17:55 we were on our way again approaching the end of our journey.

Once again my head was out of the window with a smile glued to my face.

We headed to Kebemer. Once we had arrived the rain caught us again and we didn’t leave for quite some time.

18:30 I made a dash for the car, I made it, although I was a little damp.

I’ve discovered that one thing that Africa is good at is raining. Well at least Senegal has quite a knack for it.

 

And then there was one… I sat alone in the car apart from Oumou and Cheikh the driver of the vehicle.

 

Now it felt as if I had no face, only a smile. The rain was coming down but my face was still out of the window, enough to get drenched.

The sun was close to setting and as it went down the sky got more and more beautiful. I was filled with one emotion, happiness. I couldn’t explain why but I was so unbelievably happy to be exactly where I was. A few tears of joy escaped me at that moment, although they just blended in with the rain that was running down my face so no harm done.
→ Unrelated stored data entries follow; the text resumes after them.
1. K3NaSn2Ge2P4 (P-1): ML-r²SCAN+rVV10 lattice contribution to the thermal conductivity at 300 K (directional average, single isotope per element, r2SCAN + BTE) 1.0 W/(m·K)
2. Y5LiSe8 (F-43m), at 300 K: ML-r²SCAN+rVV10 κL (isotopically pure) 2.7 W/(m·K)
3. CsScCdSe3 (Cmcm): ML-DFT-r2SCAN lattice contribution to the thermal conductivity at 300 K (directional average, single isotope per element, r2SCAN + BTE) 1.2 W/(m·K)
4. TlHg3Ge3SrSb3Se12 (R3), temperature: 300: ML-r²SCAN+rVV10 lattice contribution to the thermal conductivity at 300 K (directional average, single isotope per element, r2SCAN + BTE) 0.26 W/(m·K)
5. Cs2WSe4 (Pnma), temperature: 300: ML-r²SCAN+rVV10 lattice contribution to the thermal conductivity at 300 K (directional average, single isotope per element, r2SCAN + BTE) 0.3 W/(m·K)
6. CdAl4P4Se (Cm), temperature: 300: ML-r²SCAN+rVV10 lattice contribution to the thermal conductivity at 300 K (directional average, single isotope per element, r2SCAN + BTE) 13 W/(m·K)
7. ZnAs2 (zinc diarsenide) (Pna21), at T = 300 K: ML-DFT-r2SCAN κL (isotopically pure) 11 W/(m·K)
8. CrSn2WO8 (P2/c), temperature: 300: ML-DFT-r2SCAN lattice contribution to the thermal conductivity at 300 K (directional average, single isotope per element, r2SCAN + BTE) 12 W/(m·K)
9. BiAlWO6 (P31c), temperature: 300: ML-DFT-r2SCAN lattice contribution to the thermal conductivity at 300 K (directional average, single isotope per element, r2SCAN + BTE) 2.9 W/(m·K)
10. Ra4Cu2WMoO12 (P4/m), at T = 300 K: ML-DFT-r2SCAN κL (isotopically pure) 2.7 W/(m·K)
11. P2S3 (diphosphorus trisulfide) (Pnn2), temperature: 300: ML-r²SCAN+rVV10 lattice contribution to the thermal conductivity at 300 K (directional average, single isotope per element, r2SCAN + BTE) 4 W/(m·K)
12. Mg3ZnO4 (P-43m), at 300 K: ML-DFT-r2SCAN κL (isotopically pure) 46 W/(m·K)
13. Li2MoO3(TiO3) (P42/nmc), at 300 K: ML-DFT-r2SCAN κL (isotopically pure) 2.8 W/(m·K)
14. MgGa4Te7 (Pmn21), temperature: 300: ML-DFT-r2SCAN lattice contribution to the thermal conductivity at 300 K (directional average, single isotope per element, r2SCAN + BTE) 1.9 W/(m·K)
15. Ba2CaP2 (P1), at 300 K: ML-r²SCAN+rVV10 κL (isotopically pure) 1.2 W/(m·K)
16. Ag3In(PO4)2 (P1), at 300 K: ML-DFT-r2SCAN κL (isotopically pure) 0.9 W/(m·K)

# Learned estimates of DFT results for known or invented materials

When zinc telluride (110) contacted by ytterbium is calculated with ML-r2SCAN, the interface energy per unit area is -3.3 J/m2.
We ran ML-r2SCAN on H-terminated diamond(111) contacted by ZrPt$_3$ and found that its interface energy per unit area is 0.8 J/m2.
We ran ML-r2SCAN on 6H-SiC(000$\bar{1}$) contacted by scandium trialuminide and found that its interface energy per unit area is 1.6 J/m2.
We ran ML-r2SCAN on Ga$_2$AsP(001) contacted by ScNi and found that its interface energy per unit area is -0.7 J/m2.
We ran ML-r2SCAN on Y2In on GaN(10-10) and found that its interface energy per unit area is -0.9 J/m2.
When Ga$_2$AsP(110) contacted by TaPt$_3$ is calculated with ML-r2SCAN, the interface energy per unit area is 0.9 J/m2.
When AuCu on AlGaN2(0001) is calculated with ML-r2SCAN, the interface energy per unit area is 1.4 J/m2.
When aluminum antimonide (110) contacted by Mo$_3$Ga is calculated with ML-r2SCAN, the interface energy per unit area is 1.4 J/m2.
We ran ML-r2SCAN on HfSi on AlN(0001) and found that its interface energy per unit area is 2.3 J/m2.
We ran ML-r2SCAN on Yb on Ge(110) and found that its interface energy per unit area is -1.9 J/m2.
When HfSi2 on GaP(001) is calculated with ML-r2SCAN, the interface energy per unit area is 0.2 J/m2.
When InGaP$_2$(001) contacted by beryllium is calculated with ML-r2SCAN, the interface energy per unit area is 1.4 J/m2.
Q: What does ML-r²SCAN+rVV10 give for the (100) surface of GeAs [Cmc21]?
A: The ionization potential is 5.3 eV.

Task: estimate the ML-HSE result for the B<sub>O</sub> defect in strontium metasilicate (SrSiO<sub>3</sub>) [P-1] (remark: further charges may be stable).
Answer: transition level above valence band (0/-1) 3.8 eV

Q: What does ML-r²SCAN+U give for MnScMoO<sub>4</sub> [Imma]?
A: The bulk modulus is 161 GPa.

Task: estimate the ML-r²SCAN result for Al and Mo on each other's sites in AlMo4Se8 [F-43m] (charge: 0).
Answer: energy to exchange two nearby atoms 2.9 eV

Task: estimate the ML-r²SCAN result for a Zr<sub>2</sub>CoB<sub>6</sub>(010) slab [Pbam].
Answer: work function 4.7 eV

Q: What does ML-r²SCAN+rVV10 give for N<sub>8</sub>H<sub>12</sub>O<sub>2</sub> [Immm]?
A: The hole mass is 4 m_e.

Task: estimate the ML-r²SCAN result for Y<sub>2</sub>AuAs [Cmcm].
Answer: plasma frequency 2.9 eV

Q: What does ML-r²SCAN give for AgPb<sub>3</sub>OF<sub>4</sub> [P1]?
A: The hole mass is 4 m_e.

Estimates, from a fitted model

For each compound: ML-estimated thermal conductivity k [W/(m K)]; ML-estimated atomic volume [Å³]; ML-estimated Debye temperature [K]; ML-estimated melting point [K]
AgErPO4F [#12] | 1.34 12.49 331 1300
Cu3NbS3.91Se0.09 | 3.77 20.4 289 1400
Y2Te3 | 1.69 33.5 207 1800
Rb3InSb2 [#61] | 0.79 41.5 138 870
AlFe2Pt | 27.3 13.18 321 1700
B4Pd4Sc | 17.1 11.53 377 1700
Li2Be5Sn3Sb5P3 | 3.68 20.6 313 1000
LiZn4Si12 | 9.2 18.23 482 1100
MnFeO3 | 6.5 10.22 532 1700
Zr1.12Sb0.9Ir0.9506Rh0.0294 | 7.4 20.3 291 2100
Lu2Fe4Sb3Rh | 6.1 17.80 243 1400
Ta0.828Nb0.092As | 7.1 17.35 381 2200
Cu3NbTe3.7Se0.3 | 2.54 25.6 216 1200
Li3SnP7 | 2.93 19.35 395 980
NbRb3Se4 [#62] | 0.76 35.8 137 1100
Rb4PbCl6 | 0.473 33.9 147 840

19:00 “Oh I forgot to tell you, I think your mother might be expecting.” were the last words I heard as I hopped out the car. Thanks Oumou! I never could have figured that out! My very pregnant mother is very pregnant, and still that might be an understatement.
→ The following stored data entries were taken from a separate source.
Crystal; Symmetry; System; Theory; Result
AuIn3Ge6; R-3m; -; ML-r2SCAN meta-GGA; reflectivity (650 nm) 60.3 %
Sr4Y6O13; Iba2; -; ML-r2SCAN meta-GGA; energy distance from the lowest conduction band to the next 0.72 eV
VLi2HO2; P-3m1; -; ML-r2SCAN meta-GGA; saturation magnetic polarisation Js 0.001 T
CaPdF6; R-3; at 300 K; ML-r2SCAN+U; wave-like tunneling share of κL in percent 18.4
RbBr; Pm-3m; -; ML-r2SCAN shifted to the HSE06 gap; photon energy hν at the 1 per micron onset of direct absorption 5.62 eV
Al2Ca3Mg; C2/m; -; ML-r2SCAN+rVV10; interband contribution to ε2 at 1 eV 34.5
V2AuAgS4; P-3m1; -; ML-r2SCAN meta-GGA; volume-normalized absorption cross section of a small nanosphere in water (700–1350 nm) 4.62 μm²/μm³
Mg4KSb2As; P4/mmm; -; ML-r2SCAN+rVV10; energy distance from the lowest conduction band to the next 0.44 eV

{"compound": "Ga2AsSb(001) covered by HfNi2Si2", "method": "ML-r2SCAN", "interfacial energy [J m-2]": 1.1}
{"compound": "a-HfO2 with a Sn3Al metal gate", "method": "ML-r2SCAN", "remark": "a learned potential made the glass", "unrelaxed Wad [J m-2]": 1.2}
Predictions of a model fitted to DFT for real and hypothetical materials.

formula  space group  functional  remark  result
NbS on ZnTe(001)  -  ML-r²SCAN  -  areal energy density of the interface 0.08 J/m^2
junction between β-AlInₓGa₁₋ₓO₃ (x = 0.25) and β-(AlₓIn₁₋ₓ)₂O₃ (x = 0.75), coherently strained to (001)-oriented β-Ga₂O₃  -  an ML model of a dielectric-dependent hybrid + SOC  this method failed a lab check  conduction-band offset (β-Al₁.₅In₀.₅O₃ minus β-AlIn₀.₂₅Ga₀.₇₅O₃) 0.27 eV
Ba1 In3 Ir1(013) surface  Pnma  ML-r²SCAN  -  E_vac − E_F 3.38 eV
neodymium aluminum garnet (Nd₃Al₅O₁₂)  -  ML-r²SCAN  -  electron band mass 0.95 m_e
Task: estimate the ML-r²SCAN+rVV10 result for Ta2In4Sn2WO16 (Cm).
Answer: elastic modulus (E) 162 GPa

19:20 Oumou entered the room and had an interesting look on her face to say the least. I had assumed that she had gone out of the room to talk to my father about the stipend he would be receiving in order to keep me alive and semi-healthy. Well, when she returned she looked at me and said “I need to show you your room…” I got up and followed her into this empty room, the floor had traces of the sheetrock all across it and the bathroom was doorless, sinkless, showerless, and in fact, all it had was a beautiful porcelain drain in the corner of the floor. I probably should have freaked out a lot, but it actually excited me. Up until this point I had been looking forward to really roughing it and this gave me the idea that I might just finally be able to do that. I was informed that they would fix it up and add everything I needed before bedtime. (It is very homey now)

19:45 I sat with my family and thoroughly enjoyed every second of awkward silence, my large family made no sense to me as far as relatives go but i knew that they all welcomed me and that is all that matters.

Teranga. It’s something that the U.S. just couldn’t quite understand but it could certainly use a bit more of. Being welcoming to everyone as if they were your family. If you show up at our house you are expected to stay for dinner.

20:10 I was ushered into my room by my father to eat dinner. After eating out of the large communal bowl in Dakar for the past 2 weeks I was suddenly gifted with my own bowl for dinner. Ceebu Jen, (fish and rice) was amazing even for the second time that day. I continued to get to know my family after I finished eating and I loved it. I learned more Wolof and French in an hour than I had in my whole time in Senegal thus far.

I was ushered into my room for a second time and sat down at my desk. My mother brought me beef with potatoes and green bell peppers. Followed by watermelon, banana and apple. Alhamdulilah! I had never tasted something so great.

22:00 I took my first bucket shower. My room as you know is a work in progress, as is my bathroom, I stood on drying cement/mortar which made up the floor of my bathroom as well as the walls. It was a solid brown room except for the small window at the top of one wall and a small porcelain drain in the corner of the floor. That was my current toilet. I slowly trickled water a top of my self until I realized again what I was doing, and how I would look back at this moment in 20 years and a huge smile appeared again. I poured water on myself and sang to my hearts content because I realized that this was my shower now, might as well make the most of it!

22:30 I began writing this but didn’t get very far.

23:00 I slid under my mosquito net and settled down for the night. I fell asleep to the quiet patter of rain gently falling upon the tin roof.

 

I was at peace and full of only one feeling.

 

Begue. (happiness)

 

My new Senegalese family is 23 people – with me 24. And soon to be 25.

 

This should prove to be an interesting year to say the least.